Here is my finished Lola Goes Shoppin' bag (pattern from Izzy and Ivy designs) inspired by a bag from Ness. I mentioned the inspiration back in this post.
I used some very thin plaid shirting from Fabric.com for the outside and Michael Miller's pennant fabric from the Mini Mikes line for the interior. The scarf around the bag is purchased. I wished when I received the shirting fabric in the mail that it wasn't so thin. This is the very reason I don't buy much but quilting cottons through the mail. I used two layers of sew-in interfacing to bolster it a bit, but another layer of interfacing or some decor weight fabric between the layers wouldn't have hurt.

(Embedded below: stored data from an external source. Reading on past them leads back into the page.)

Computed values

[r2SCAN+rVV10] HfMo2O8 [P-3m1], isolated sheet, thickness 1 layer: average nearest-neighbor distance = 1.780 Å, thickness between the outermost atoms = 6.916 Å, a-axis length = 5.851 Å
[HSE] VZn3Ga3 [R-3m]: electronic DOS in a window of about ±0.4 eV centered on the Fermi energy = 0.229 states/eV per atom
[r2SCAN+SOC] AuIn8 [I4/mmm], (100) surface plane, 19.6 Å thin film: electron work function = 3.94 eV
[r²SCAN] α-PbO2, Sb substitutional on Pb (Sb_Pb), 1-in-8 replacement: a-axis length = 5.009 Å, lattice parameter b = 5.960 Å, lattice parameter c = 5.479 Å, ⟨dNN⟩ (dopant site, 6-fold coordination) = 2.019 Å, volume change per atom = -0.604 %
[HSE] MgZn3S4 [I-42m], Be substitutional on Mg (Be_Mg), 1-in-4 replacement: computed largest eigenvalue gap in the neighborhood of the Fermi level = 3.716 eV, computed ε(lowest unoccupied) − ε(highest occupied) = 3.716 eV [expt.: Zn0.75Mg0.25S (alloy, P63mc): band gap = 3.95 eV (film, 300 K, optical transmission)]
[r²SCAN] Ca3Pd2Sn3 [C2/m], (010) surface plane, 9.2 Å thin film (remark: doubtful: the cells may differ in a second way, such as a distortion that only some of them made, so their differences needn't come from the stated change): surface formation energy = 1.00 J/m^2
[PBEsol+SOC] Fe2CoB2 [P4/mbm], (101) surface plane, 3.8 Å thin film: electronic DOS in a window of about ±0.2 eV centered on the Fermi energy = 0.863 states/eV per atom, maximum spin magnetic moment on a single atom = 2.243 μ_B, maximum on-site orbital magnetic moment (absolute value) = 0.060 μ_B
[HSEsol] PtNiAl2, (110) surface slab, ~8 Å thick, outermost Al replaced by Fe: electron work function = 4.83 eV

The construction was straightforward until I got to the bias binding around the curves. I couldn't, for the life of me, get the bias tape to curve around without making the fabric curl. I don't know what I missed in the instructions, but I ended up squaring off the corners on the straps and completely cutting off the binding covered by the tabs that hold the rings to the purse.
Even though the step I thought would be quick and painless was the most frustrating, I'm glad to have a special bag for winter. It's unlike anything else I own and pretty darn cute if I do say so myself.
I finally have a moment and the desire to post. Here's a short update and three mini pattern reviews.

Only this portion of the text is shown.